#### PASSAGE TO READ:
%%

The Court of Appeal stated, “A party is entitled to recover its
attorney fees pursuant to a contractual provision only when the party would
have been liable for the fees of the opposing party if the opposing party had
prevailed. Where a nonsignatory
plaintiff sues a signatory defendant in an action on a contract and the
signatory defendant prevails, the signatory defendant is entitled to attorney
fees only if the nonsignatory plaintiff would have been entitled to its fees if
the plaintiff had prevailed.” (>Id. at p. 382.) The court noted, “It is
settled law that ‘if a lessor has expressly agreed to a sublease, the sublessee
is a third party beneficiary to the implied covenant of quiet enjoyment in the
original lease and has the right to go directly against the lessor for its
breach.’ [Citation.] Where there is a sufficient nexus between the
lessor and sublessee, a nonsignatory sublessee is entitled to enforce an
attorney fee provision in the lease as a third party beneficiary against a
signatory landlord. [Citations.]” (Id.
at p. 383.) The court determined that a
nexus between the City and RPS existed because the lease expressly provided for
RPS to be the sublessee who would operate the theater and that RPS was entitled
to proceed against the City for breach of the lease. Thus, had RPS been successful, the City would
have been liable for costs and attorney fees.

But> Savas Trust does not establish that it
was a third party beneficiary as contemplated under Real Property. In support of
its argument that it was a third party beneficiary of the $500,000 promissory
note secured by the second deed of trust, Savas Trust merely argues that the
$500,000 promissory note “references” Savas Trust’s $300,000 promissory note
and that Savas Trust and Gerber Trust and Kurtin Trust are “named as
Beneficiaries in that Deed of Trust.”

%%

#### TASK DIRECTIONS:
According to the legal passage on contractual attorney fees, what was the amount of the promissory note secured by the second deed of trust?

#### EXTRACTED DATA:
%%

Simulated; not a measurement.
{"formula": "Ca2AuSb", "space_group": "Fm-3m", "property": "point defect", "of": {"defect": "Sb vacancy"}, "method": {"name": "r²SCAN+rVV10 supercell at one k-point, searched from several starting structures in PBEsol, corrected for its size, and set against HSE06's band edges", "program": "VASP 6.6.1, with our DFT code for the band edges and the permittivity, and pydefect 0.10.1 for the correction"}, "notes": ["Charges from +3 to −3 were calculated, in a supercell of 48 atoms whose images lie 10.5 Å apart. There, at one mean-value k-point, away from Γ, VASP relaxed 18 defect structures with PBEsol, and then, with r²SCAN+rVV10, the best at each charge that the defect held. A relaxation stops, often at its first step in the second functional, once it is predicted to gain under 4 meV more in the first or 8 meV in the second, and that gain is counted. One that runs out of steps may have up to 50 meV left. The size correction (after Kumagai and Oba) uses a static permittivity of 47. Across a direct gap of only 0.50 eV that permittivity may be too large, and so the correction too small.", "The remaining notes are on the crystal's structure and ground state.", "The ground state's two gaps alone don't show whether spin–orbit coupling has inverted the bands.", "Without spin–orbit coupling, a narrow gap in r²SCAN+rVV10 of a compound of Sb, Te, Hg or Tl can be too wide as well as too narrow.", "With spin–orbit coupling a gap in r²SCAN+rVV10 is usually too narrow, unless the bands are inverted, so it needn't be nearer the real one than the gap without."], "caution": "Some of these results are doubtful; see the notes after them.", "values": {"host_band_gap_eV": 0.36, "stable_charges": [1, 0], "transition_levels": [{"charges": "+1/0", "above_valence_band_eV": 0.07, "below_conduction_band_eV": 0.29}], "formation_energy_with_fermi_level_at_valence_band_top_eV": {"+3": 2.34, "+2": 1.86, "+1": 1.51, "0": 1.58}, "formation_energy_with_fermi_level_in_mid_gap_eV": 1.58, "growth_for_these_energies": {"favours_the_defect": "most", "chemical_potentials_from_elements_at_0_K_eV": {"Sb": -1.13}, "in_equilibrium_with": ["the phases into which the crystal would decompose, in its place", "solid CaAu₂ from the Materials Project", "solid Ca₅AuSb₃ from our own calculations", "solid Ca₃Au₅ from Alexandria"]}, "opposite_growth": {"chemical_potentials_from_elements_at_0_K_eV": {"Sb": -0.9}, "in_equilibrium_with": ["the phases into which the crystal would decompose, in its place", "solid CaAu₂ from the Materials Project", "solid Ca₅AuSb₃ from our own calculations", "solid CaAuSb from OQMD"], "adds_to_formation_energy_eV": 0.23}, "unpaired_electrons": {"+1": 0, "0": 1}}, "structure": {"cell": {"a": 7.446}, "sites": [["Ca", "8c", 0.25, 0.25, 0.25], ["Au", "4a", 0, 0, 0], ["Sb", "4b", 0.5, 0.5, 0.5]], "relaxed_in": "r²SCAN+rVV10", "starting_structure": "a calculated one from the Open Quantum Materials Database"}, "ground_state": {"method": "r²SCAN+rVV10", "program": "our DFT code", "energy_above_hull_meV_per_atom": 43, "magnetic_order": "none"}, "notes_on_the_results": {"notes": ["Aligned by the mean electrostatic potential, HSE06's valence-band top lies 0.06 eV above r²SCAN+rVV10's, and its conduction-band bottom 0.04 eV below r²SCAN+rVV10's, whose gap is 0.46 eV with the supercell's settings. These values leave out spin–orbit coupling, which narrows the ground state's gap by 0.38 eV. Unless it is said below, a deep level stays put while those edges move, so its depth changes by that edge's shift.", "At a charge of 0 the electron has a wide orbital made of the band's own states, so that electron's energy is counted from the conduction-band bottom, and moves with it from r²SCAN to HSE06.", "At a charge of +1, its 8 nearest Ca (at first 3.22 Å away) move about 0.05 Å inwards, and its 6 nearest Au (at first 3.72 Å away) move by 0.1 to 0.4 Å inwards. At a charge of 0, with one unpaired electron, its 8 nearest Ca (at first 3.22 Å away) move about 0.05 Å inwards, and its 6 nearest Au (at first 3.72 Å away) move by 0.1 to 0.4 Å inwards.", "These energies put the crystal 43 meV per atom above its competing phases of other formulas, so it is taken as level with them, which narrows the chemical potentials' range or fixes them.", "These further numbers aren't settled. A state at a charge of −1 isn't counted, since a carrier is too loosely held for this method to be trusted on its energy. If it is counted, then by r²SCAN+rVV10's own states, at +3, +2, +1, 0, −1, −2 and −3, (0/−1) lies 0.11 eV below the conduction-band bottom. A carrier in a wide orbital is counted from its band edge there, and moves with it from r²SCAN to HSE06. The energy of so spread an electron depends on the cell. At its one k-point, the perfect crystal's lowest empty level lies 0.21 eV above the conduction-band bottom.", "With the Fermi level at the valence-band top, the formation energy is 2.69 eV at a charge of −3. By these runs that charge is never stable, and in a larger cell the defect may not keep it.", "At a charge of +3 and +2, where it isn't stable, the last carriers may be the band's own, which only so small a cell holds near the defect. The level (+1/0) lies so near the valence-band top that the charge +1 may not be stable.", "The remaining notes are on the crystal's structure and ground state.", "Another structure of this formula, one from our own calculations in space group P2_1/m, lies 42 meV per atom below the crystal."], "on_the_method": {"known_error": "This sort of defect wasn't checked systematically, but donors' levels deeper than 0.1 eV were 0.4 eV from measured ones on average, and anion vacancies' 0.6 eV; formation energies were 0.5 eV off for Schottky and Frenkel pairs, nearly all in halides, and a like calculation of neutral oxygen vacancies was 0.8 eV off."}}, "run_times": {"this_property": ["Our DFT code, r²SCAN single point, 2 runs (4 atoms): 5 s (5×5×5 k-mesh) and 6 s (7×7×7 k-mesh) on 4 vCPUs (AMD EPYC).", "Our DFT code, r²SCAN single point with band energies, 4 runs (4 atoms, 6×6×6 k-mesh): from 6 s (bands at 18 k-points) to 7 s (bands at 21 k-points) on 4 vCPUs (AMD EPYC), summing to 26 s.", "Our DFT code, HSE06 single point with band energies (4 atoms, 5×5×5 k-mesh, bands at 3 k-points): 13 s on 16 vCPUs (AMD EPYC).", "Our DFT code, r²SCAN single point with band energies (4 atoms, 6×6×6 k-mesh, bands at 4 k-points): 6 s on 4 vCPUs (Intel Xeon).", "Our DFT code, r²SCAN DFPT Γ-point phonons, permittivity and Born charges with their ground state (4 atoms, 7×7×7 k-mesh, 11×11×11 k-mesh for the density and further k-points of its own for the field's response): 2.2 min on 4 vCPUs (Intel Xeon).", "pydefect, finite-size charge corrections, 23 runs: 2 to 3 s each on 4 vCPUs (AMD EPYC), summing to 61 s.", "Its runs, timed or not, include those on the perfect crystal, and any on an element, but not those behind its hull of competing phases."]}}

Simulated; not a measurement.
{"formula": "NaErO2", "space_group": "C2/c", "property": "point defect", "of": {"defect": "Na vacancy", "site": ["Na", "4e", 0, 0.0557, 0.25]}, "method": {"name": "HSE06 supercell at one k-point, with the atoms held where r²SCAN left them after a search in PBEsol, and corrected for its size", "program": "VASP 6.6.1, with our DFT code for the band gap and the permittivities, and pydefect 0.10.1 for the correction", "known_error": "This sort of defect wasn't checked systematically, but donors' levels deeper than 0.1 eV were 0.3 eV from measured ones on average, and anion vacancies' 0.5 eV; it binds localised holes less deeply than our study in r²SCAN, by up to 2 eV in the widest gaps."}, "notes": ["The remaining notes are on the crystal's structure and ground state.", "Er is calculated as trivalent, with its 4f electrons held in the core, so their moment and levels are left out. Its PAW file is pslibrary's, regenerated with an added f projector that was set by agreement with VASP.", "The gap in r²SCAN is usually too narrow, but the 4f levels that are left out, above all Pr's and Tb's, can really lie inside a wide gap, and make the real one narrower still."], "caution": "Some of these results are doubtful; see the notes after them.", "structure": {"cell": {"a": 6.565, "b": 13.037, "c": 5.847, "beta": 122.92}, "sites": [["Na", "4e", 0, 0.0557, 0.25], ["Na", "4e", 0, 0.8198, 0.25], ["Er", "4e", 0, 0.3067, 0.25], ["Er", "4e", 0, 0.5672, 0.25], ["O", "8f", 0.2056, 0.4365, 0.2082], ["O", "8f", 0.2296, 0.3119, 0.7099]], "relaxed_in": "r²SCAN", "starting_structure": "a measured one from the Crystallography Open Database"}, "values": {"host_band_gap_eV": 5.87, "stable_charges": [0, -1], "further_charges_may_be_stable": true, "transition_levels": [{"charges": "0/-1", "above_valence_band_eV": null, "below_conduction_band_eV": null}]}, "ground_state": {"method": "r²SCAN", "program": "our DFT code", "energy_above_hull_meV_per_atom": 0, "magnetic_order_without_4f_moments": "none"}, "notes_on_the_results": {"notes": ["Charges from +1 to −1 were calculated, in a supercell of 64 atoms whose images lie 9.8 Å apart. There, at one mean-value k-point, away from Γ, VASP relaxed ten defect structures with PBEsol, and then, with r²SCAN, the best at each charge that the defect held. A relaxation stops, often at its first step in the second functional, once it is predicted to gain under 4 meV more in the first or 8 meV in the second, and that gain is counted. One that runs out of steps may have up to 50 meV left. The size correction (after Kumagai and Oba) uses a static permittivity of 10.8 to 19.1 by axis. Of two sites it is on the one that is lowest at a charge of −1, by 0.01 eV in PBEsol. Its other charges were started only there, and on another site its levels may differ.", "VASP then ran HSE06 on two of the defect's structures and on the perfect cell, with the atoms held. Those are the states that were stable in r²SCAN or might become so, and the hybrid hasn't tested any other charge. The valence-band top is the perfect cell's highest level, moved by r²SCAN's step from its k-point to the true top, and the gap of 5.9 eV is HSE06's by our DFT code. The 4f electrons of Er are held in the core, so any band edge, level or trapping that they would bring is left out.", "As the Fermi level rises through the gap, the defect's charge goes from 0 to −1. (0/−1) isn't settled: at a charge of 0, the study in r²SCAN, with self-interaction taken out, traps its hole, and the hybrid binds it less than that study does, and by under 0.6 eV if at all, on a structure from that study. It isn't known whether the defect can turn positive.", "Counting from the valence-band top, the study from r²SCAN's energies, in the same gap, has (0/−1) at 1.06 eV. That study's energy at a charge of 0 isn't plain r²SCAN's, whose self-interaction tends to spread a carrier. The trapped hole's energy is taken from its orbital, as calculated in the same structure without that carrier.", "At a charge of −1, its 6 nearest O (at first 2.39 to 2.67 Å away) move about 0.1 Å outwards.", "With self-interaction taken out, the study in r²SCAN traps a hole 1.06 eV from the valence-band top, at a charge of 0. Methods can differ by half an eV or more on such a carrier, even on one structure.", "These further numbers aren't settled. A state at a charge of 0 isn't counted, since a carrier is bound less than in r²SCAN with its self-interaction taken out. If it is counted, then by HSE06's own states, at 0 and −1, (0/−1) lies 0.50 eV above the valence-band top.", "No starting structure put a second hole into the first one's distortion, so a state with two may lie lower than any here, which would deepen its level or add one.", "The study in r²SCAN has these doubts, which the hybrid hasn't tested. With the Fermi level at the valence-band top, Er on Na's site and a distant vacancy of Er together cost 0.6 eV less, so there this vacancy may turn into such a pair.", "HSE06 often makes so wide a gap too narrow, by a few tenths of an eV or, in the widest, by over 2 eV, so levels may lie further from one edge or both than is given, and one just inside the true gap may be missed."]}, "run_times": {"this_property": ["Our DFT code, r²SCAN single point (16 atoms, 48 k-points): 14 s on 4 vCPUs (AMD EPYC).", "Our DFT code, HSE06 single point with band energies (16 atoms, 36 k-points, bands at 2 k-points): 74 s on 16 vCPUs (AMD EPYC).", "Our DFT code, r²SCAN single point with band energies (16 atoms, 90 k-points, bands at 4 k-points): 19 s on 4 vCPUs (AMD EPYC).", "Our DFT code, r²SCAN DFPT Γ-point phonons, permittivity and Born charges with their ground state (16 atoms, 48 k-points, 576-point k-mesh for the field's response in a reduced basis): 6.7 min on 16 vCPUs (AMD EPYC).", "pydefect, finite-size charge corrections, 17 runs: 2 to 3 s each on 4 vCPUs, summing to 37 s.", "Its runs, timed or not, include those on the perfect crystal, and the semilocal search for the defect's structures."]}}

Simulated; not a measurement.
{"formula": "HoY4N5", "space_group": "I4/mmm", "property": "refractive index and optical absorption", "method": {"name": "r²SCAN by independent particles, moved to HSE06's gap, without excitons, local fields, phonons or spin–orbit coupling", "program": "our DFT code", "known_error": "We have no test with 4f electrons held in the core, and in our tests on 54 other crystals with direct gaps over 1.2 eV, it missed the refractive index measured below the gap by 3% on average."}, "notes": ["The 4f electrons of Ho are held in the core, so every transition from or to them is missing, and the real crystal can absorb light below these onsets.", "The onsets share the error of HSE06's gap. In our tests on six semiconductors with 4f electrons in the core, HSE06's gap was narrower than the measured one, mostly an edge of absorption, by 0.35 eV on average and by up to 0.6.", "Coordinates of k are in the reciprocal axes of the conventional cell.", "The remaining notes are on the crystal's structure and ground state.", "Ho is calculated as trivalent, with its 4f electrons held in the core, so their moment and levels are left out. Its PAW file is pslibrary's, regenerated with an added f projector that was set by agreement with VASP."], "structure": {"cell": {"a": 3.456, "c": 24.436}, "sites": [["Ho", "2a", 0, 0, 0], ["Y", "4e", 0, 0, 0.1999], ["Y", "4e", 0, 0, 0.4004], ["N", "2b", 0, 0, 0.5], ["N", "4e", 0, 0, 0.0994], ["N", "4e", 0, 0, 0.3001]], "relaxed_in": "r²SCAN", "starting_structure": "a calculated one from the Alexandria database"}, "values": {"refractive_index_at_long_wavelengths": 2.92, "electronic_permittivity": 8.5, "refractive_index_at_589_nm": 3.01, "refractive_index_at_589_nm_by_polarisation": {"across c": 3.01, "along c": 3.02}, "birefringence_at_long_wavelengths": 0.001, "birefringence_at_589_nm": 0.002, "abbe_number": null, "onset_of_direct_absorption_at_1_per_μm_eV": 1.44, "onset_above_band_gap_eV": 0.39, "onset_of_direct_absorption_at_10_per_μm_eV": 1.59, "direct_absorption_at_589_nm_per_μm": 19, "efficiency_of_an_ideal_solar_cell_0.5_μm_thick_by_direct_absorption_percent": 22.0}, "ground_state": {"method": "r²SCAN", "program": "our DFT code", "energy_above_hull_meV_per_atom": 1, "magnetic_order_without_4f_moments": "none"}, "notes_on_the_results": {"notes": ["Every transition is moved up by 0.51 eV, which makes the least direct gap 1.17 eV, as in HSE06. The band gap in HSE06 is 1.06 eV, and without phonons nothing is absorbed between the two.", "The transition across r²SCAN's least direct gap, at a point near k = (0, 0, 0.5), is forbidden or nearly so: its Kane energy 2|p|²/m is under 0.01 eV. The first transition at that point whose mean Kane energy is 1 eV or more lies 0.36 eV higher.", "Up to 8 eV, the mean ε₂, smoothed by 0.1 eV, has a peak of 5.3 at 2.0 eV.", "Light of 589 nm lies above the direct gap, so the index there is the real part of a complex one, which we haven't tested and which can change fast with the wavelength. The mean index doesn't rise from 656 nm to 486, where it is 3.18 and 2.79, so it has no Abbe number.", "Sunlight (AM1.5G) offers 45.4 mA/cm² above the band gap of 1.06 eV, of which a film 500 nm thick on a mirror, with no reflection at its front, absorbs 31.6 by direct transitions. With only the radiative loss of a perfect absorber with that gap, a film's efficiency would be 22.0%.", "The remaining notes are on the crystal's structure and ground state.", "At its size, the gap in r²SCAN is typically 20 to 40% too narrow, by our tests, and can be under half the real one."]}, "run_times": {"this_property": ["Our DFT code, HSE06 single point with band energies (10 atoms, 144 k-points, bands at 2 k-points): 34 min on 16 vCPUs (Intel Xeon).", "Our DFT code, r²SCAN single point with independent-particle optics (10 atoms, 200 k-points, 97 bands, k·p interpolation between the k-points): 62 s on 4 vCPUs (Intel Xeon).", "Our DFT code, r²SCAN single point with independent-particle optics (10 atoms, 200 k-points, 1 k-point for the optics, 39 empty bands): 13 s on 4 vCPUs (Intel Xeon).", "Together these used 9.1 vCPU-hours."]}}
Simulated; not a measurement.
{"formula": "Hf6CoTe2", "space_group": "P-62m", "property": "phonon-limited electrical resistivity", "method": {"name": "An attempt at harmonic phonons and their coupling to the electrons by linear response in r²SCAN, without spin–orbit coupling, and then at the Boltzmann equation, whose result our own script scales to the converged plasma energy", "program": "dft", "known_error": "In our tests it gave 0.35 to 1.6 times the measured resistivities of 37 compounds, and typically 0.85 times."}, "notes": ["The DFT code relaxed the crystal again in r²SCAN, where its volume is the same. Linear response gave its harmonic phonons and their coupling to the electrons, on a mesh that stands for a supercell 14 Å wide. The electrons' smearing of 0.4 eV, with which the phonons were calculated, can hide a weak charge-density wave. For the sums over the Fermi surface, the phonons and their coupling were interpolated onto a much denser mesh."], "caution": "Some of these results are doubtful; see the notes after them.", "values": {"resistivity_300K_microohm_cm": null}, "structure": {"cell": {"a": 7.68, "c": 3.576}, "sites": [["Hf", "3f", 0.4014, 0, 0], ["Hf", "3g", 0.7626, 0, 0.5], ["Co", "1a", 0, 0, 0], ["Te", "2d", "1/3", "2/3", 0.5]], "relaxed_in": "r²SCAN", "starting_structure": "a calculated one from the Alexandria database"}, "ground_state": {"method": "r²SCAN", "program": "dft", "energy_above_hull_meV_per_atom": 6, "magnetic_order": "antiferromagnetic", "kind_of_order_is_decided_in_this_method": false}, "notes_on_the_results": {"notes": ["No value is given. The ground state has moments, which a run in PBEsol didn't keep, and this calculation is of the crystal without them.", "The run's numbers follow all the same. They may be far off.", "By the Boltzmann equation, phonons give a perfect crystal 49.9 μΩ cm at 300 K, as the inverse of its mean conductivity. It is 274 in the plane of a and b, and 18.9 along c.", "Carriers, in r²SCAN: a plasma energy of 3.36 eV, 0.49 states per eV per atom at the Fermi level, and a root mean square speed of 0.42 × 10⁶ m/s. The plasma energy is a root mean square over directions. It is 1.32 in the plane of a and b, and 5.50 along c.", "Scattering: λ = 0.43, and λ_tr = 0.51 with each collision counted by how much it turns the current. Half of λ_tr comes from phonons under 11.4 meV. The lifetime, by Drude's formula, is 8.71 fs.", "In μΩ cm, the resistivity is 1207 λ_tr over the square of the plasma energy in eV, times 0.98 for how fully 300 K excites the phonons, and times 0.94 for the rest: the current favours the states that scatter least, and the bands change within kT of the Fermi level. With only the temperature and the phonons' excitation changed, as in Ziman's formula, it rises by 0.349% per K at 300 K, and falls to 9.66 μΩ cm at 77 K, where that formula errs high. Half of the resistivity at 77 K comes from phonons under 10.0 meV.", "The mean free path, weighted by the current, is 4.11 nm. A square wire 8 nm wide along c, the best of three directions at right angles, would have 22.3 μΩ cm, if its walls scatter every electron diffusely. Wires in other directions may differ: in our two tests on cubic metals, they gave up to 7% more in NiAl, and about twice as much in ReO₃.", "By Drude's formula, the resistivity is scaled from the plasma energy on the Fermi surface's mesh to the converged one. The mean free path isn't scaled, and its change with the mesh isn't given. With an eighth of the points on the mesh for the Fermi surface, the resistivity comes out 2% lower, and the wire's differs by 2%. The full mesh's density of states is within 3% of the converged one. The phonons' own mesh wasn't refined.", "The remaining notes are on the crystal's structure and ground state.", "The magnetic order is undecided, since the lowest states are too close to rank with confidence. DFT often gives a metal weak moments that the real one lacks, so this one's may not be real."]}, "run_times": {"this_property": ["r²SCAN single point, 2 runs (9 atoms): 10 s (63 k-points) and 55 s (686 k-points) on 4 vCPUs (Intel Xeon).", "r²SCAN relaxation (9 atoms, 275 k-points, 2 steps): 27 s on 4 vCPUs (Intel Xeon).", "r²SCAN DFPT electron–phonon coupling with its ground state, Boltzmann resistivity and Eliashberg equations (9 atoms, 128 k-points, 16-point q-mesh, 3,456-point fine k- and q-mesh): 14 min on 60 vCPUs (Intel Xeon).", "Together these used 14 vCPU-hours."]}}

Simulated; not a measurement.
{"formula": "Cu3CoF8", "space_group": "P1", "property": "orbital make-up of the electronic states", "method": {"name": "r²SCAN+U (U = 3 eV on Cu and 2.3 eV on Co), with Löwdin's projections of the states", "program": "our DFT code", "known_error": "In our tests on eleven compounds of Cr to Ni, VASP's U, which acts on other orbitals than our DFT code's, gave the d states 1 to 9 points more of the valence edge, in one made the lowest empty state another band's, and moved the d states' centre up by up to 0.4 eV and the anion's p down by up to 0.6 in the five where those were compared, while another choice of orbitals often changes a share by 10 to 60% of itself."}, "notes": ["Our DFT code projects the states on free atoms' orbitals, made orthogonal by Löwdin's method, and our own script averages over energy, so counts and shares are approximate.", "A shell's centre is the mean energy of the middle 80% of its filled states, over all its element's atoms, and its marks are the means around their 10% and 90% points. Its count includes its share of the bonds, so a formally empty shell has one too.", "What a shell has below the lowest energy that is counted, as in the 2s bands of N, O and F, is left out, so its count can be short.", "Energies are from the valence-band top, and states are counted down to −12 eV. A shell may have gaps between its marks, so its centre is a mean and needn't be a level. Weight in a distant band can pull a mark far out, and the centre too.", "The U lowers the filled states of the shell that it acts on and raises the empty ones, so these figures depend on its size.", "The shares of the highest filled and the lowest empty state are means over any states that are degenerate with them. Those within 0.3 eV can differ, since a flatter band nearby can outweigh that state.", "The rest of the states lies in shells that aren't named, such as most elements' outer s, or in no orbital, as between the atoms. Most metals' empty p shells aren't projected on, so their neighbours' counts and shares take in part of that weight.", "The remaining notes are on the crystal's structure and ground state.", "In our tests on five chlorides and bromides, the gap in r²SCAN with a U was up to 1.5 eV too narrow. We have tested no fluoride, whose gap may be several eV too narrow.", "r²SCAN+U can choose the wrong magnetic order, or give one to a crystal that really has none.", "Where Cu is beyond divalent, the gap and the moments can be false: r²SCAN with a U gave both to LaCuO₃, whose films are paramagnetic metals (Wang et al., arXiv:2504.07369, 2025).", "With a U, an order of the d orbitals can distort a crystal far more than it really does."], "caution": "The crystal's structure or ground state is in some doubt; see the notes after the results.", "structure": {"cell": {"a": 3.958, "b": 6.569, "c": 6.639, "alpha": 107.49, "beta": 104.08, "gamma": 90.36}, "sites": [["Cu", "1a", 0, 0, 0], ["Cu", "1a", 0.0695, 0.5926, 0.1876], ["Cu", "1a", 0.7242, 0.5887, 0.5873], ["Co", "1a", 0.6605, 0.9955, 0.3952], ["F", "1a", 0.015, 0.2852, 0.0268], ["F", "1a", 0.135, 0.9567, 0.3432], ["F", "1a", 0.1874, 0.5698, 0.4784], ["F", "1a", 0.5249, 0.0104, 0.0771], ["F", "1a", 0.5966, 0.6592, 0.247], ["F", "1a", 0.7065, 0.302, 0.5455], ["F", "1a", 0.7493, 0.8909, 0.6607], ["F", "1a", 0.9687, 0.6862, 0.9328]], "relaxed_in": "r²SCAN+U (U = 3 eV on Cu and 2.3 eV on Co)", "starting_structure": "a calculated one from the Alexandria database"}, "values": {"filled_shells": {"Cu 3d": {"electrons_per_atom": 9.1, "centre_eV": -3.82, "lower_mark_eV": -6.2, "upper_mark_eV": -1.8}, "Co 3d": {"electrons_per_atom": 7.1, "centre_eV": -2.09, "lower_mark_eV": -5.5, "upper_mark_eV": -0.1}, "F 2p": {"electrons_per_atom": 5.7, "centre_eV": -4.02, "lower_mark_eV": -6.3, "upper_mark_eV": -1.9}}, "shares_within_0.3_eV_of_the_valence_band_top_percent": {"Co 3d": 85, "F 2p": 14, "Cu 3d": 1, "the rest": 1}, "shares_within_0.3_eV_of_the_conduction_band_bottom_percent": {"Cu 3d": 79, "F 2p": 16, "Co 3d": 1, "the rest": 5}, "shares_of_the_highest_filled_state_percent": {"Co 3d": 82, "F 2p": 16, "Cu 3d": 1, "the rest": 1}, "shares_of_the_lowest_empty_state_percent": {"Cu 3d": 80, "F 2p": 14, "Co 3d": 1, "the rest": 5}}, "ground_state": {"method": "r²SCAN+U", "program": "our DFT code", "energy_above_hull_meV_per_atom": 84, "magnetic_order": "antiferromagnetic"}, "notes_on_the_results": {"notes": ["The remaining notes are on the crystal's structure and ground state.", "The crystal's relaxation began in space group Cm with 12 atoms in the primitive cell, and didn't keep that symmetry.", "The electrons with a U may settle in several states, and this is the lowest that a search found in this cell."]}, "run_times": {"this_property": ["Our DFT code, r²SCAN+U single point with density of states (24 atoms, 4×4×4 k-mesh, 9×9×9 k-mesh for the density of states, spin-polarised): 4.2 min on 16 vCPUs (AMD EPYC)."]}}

%%

#### YOUR RESPONSE:
$500,000